What the task asks: Return the run of lines below that opens with the line containing "rhombohedral Sc4RuRh2Sn &" and closes with the line containing "half-Heusler HfIrBi &", keeping each one exact.

Collection entries:
First-principles data

formula & symmetry & case & method & remark & calculated E$_{gap}$ [eV] & experiment \\
\hline
BiSbS$_{3}$ & - & freestanding sheet & DFT-PBE & - & 1.20 & - \\
GeSb$_{2}$Se$_{2}$Te$_{2}$ & - & freestanding sheet, uniaxial strain of +0.75% parallel to the shortest primitive vector & DFT-HSE06 & doubtful: the step to a band edge, which was taken from another method's bands, may not hold here & 0.84 & - \\
orthorhombic Ti$_{3}$Pt$_{2}$CuAl$_{6}$ & Imm2, no. 44 & (010) biaxial strain, ε = +3% & DFT-PBE & - & 0.00 & - \\
M'-yttrium tantalate & P2/c, no. 13 & initial space group P2/c & HSE06@PBE & - & 5.93 & optical gap = 5.1 eV (at an unstated temperature, from absorption and luminescence, on a powder) \\
c-boron nitride & - & under uniaxial strain of +2.4% in the [110] direction, other dimensions fixed & GW (G0W0@PBE) & - & 5.80 & unstrained BN (cubic, F-43m): band gap = 6.1 eV \\
Lu2CdS4 & Fd-3m & - & LAK & - & 1.85 & band gap = 2.5 eV (powder, 300 K, optical) \\
cubic potassium selenide & Fm$\bar{3}$m, no. 225 & constrained to the Rb$_{2}$Se lattice & HSE06@PBE & - & 2.61 & - \\
monoclinic ordered Ge$_{0.5}$Sn$_{2.5}$N$_{4}$ & Pm, no. 6 & - & HSE06@PBE & - & 1.18 & - \\
wurtzite gallium nitride & P6$_{3}$mc, no. 186 & - & PBEsol0 & - & 3.62 & band gap = 3.39 eV (2H, direct) \\
β′-AgZn & Pm-3m & -1% biaxial strain in the (001) plane & DFT-PBEsol & - & 0.00 & unstrained AgZn (phase not stated): band gap = 0 eV (metallic, no gap) \\
tetragonal scandium tantalate & I$\bar{4}$m2, no. 119 & constrained to the YTaO$_{4}$ lattice & DFT-r2SCAN & - & 3.00 & - \\
orthorhombic ordered SrHf$_{0.5}$Zr$_{0.5}$O$_{3}$ & Amm2, no. 38 & at 12 GPa & r2SCAN+rVV10 & - & 4.18 & - \\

Formula & Symmetry & Theory & Remark & Result \\
\hline
monoclinic RaWN3 & C2/m & DFT-r2SCAN & - & E_hull 43 meV/atom; cohesive energy (E_coh) 5.47 eV/atom; density ρ 8.54 g/cm³; formation enthalpy with spin-orbit coupling -0.695 eV/atom \\
RaSiN2 & Cmce & DFT-HSE06 & - & calculated band gap 3.81 eV \\
orthorhombic Ba6MgCu2 & Immm & DFT-r2SCAN & - & ⟨V_Bader⟩(Ba) 41.4 Å^3; ⟨V_Bader⟩(Mg) 61.1 Å^3; ⟨V_Bader⟩(Cu) 38.5 Å^3 \\
SrAg2Au4 & I4/mmm & DFT-r2SCAN & - & C11 129 GPa; C12 83.5 GPa; C13 64.4 GPa; C33 164 GPa; C44 17.4 GPa; C66 27.1 GPa \\
orthorhombic Sr2Pd5Ag5 & Pmmm & DFT-r2SCAN & - & optical dielectric constant (real part, 633 nm) -4.1; ε2 at 633 nm 17 \\
tetragonal LiNdOSe & P4/nmm & r2SCAN shifted to the HSE06 gap & 4f levels left out & direct absorption edge (α = 1 μm⁻¹) 4.37 eV; calculated absorption onset relative to the band gap 0.80 eV; direct absorption edge (α = 10 μm⁻¹) 4.58 eV; direct optical absorption coefficient α at λ = 589 nm 0.00 per μm; ideal solar conversion efficiency of a 0.5 micron thick PV cell without phonon-assisted absorption 0.0 % \\
orthorhombic ZrTiCo & Imma & DFT-r2SCAN & - & intraband plasma frequency 3.20 eV; root-mean-square Fermi velocity 3.03 ×10⁵ m/s; ρ0λ product 15.2 ×10⁻¹⁶ Ω m²; minimum plasma energy ħω_p 3.12 eV; maximum plasma energy ħω_p 3.34 eV; product of bulk resistivity and mean free path (ρ0λ) along the optimal axis 13.6 ×10⁻¹⁶ Ω m² \\
rhombohedral Sc4RuRh2Sn & R-3m & DFT-r2SCAN & - & number of 3d electrons per scandium atom in filled states 1.8; barycentre of the filled part of the Sc 3d band referenced to the Fermi energy -2.31 eV; number of 4d electrons per ruthenium atom in filled states 7.6; barycentre of the filled part of the Ru 4d band referenced to the Fermi energy -2.20 eV; number of 4d electrons per rhodium atom in filled states 8.4; barycentre of the filled part of the Rh 4d band referenced to the Fermi energy -2.69 eV \\
tetragonal V4GaAl4 & I4/mmm & DFT-r2SCAN & - & imaginary part of the interband dielectric function at 0.5 eV 28; imaginary part of the interband dielectric function at 0.75 eV 26; imaginary part of the interband dielectric function at 1 eV 25; imaginary part of the interband dielectric function at 1.25 eV 22; imaginary part of the interband dielectric function at 1.5 eV 26; imaginary part of the interband dielectric function at 2 eV 25 \\
Nb3SeI3Br4 & P3m1 & r2SCAN+rVV10 & - & formation energy per atom -0.97 eV/atom \\
half-Heusler HfIrBi & - & DFT-r2SCAN & - & electronic density of states at the Fermi level N(EF) 0.005 per eV per atom \\
monoclinic PtAu2Zn8 & C2/m & DFT-r2SCAN & - & imaginary part of the interband dielectric function at 0.5 eV 87; imaginary part of the interband dielectric function at 0.75 eV 56; imaginary part of the interband dielectric function at 1 eV 35; imaginary part of the interband dielectric function at 1.25 eV 25; imaginary part of the interband dielectric function at 1.5 eV 18; imaginary part of the interband dielectric function at 2 eV 13 \\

We ran DFT (r2SCAN) on trigonal Nb₄V₂Mo₃ intermetallic (P-3m1) and found that its states at the Fermi level is 0.90 per eV per atom. We ran DFT (r2SCAN) on Yb-124 (Ba₂YbCu₄O₈) and found that its states at the Fermi level is 0.16 per eV per atom. We ran DFT (r2SCAN) on cubic Au₆InO₈Cl (Fm-3m) and found that its states at the Fermi level is 0.43 per eV per atom. When cubic LaAgZn₂ intermetallic (F-43m) is calculated with DFT (r2SCAN), the states at the Fermi level is 0.40 per eV per atom.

Calculated properties

crystal  space group  system  functional  ionisation energy [eV]
(110) monoclinic Na5Cl4Br surface  C2/m  3.8 Å thick film  DFT (r2SCAN)  6.79
(100) orthorhombic CsNa2H3 surface  Immm  8.2 Å thick film  HSEsol  4.52
(100) tetragonal Zn2GaPN4 surface  I-4  4.5 Å thick film  hybrid DFT (HSE06)  6.09
trigonal Y2GeCl2  P-3m1  2D sheet, 2 layers thick  rVV10  4.41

When the reaction 1/2 F2(g) → F(surface) on initially clean RuAl(110) after adsorption of 23.9 F atoms per nm² (surface area of 1.00 nm² per cell) is calculated with RPBE//r2SCAN+rVV10 (remark: r2SCAN+rVV10 missed its lab check; a rebuilt layer, which a real surface needn't reach; r2SCAN+rVV10's magnetism here may be an artefact), the coverage-averaged reaction energy, 0 → this coverage is -3.66 eV and the mean differential reaction energy over the coverage step from 16.0 per nm² to this coverage is -3.52 eV. When an N vacancy near the interface of SiO2 on Si3N4 (within a-Si3N4, 5.8 Å beyond interface 1, first shell of 3 Si) is calculated with HSE06 (remark: one site in one model), the M_tot (spin) for charge state -3 is 0.00 μB and the shortest Si-Si distance across the vacancy in charge state -3 is 2.37 Å. We ran transition-state theory on ωB97M-V//PBE0-D3(BJ) on the gas-phase reaction HfBr4 + NH3 → HfBr3(NH2) + HBr (remark: not checked against measurements; the barrier from the reactants' complex may be much higher) and found that its log10(k′/s⁻¹), with k′ the pseudo-first-order rate constant at 100 Pa co-reactant and 200 °C is -5.0, its log10(k′/s⁻¹), with k′ the pseudo-first-order rate constant at 100 Pa co-reactant and 300 °C is -3.5 and its log10(k′/s⁻¹), with k′ the pseudo-first-order rate constant at 100 Pa co-reactant and 400 °C is -2.5. We ran RPBE//rev-vdW-DF2 on Al–I bond cleavage in Al(CH3CH(CH2)CH3)I* to give Al(CH3CH(CH2)CH3)* and I* on Al-terminated Al3Ta(110) (remark: this method puts whole depositions too far uphill) and found that its ΔE_rxn (species adsorbed separately) is 0.21 eV.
Co2Pd in Immm, biaxially strained by +3% in the (001) plane | SevenNet-0 (machine-learned potential) (remark: doubtful: it relaxed to a cell whose proportions differ from the given one's by over 8%) | energy relative to the unstrained structure 16.57 meV atom⁻¹ | mean biaxial stress (tension positive) 6.775 GPa
tin dioxide in I4/m, uniaxial strain ∥ [001]: +1.6% | PET-OMat-S (machine-learned potential) | energy relative to the unstrained structure 2.689 meV atom⁻¹ | applied uniaxial stress (σ > 0 for tension) 3.389 GPa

CoNi2CuAl4 [P4mm]
functional: PBEsol+DMFT
largest lasting moment of a d shell in the paramagnet: 0.278 μB
largest instantaneous moment of a d shell: 1.326 μB

InGa2Sb3(1 1 0) [Cmc2_1], 8.6 Å film
functional: vdW-DF-cx
remark: doubtful: it includes the strain energy of another functional's geometry
surface energy: 0.51 J/m2

Ta2Co [I4/mcm], point defect Na_Ta, 1 in 16
functional: r2SCAN+SOC
density of states within about 0.4 eV of the Fermi level: 0.898 states/eV per atom

SrAsH [P2_1/m], neutral point defect V_As, 48-atom cell, from the pure elements
functional: HSE06
remark: doubtful: it includes the strain energy of another functional's geometry
defect formation energy: 2.31 eV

Written answer:
rhombohedral Sc4RuRh2Sn & R-3m & DFT-r2SCAN & - & number of 3d electrons per scandium atom in filled states 1.8; barycentre of the filled part of the Sc 3d band referenced to the Fermi energy -2.31 eV; number of 4d electrons per ruthenium atom in filled states 7.6; barycentre of the filled part of the Ru 4d band referenced to the Fermi energy -2.20 eV; number of 4d electrons per rhodium atom in filled states 8.4; barycentre of the filled part of the Rh 4d band referenced to the Fermi energy -2.69 eV \\
tetragonal V4GaAl4 & I4/mmm & DFT-r2SCAN & - & imaginary part of the interband dielectric function at 0.5 eV 28; imaginary part of the interband dielectric function at 0.75 eV 26; imaginary part of the interband dielectric function at 1 eV 25; imaginary part of the interband dielectric function at 1.25 eV 22; imaginary part of the interband dielectric function at 1.5 eV 26; imaginary part of the interband dielectric function at 2 eV 25 \\
Nb3SeI3Br4 & P3m1 & r2SCAN+rVV10 & - & formation energy per atom -0.97 eV/atom \\
half-Heusler HfIrBi & - & DFT-r2SCAN & - & electronic density of states at the Fermi level N(EF) 0.005 per eV per atom \\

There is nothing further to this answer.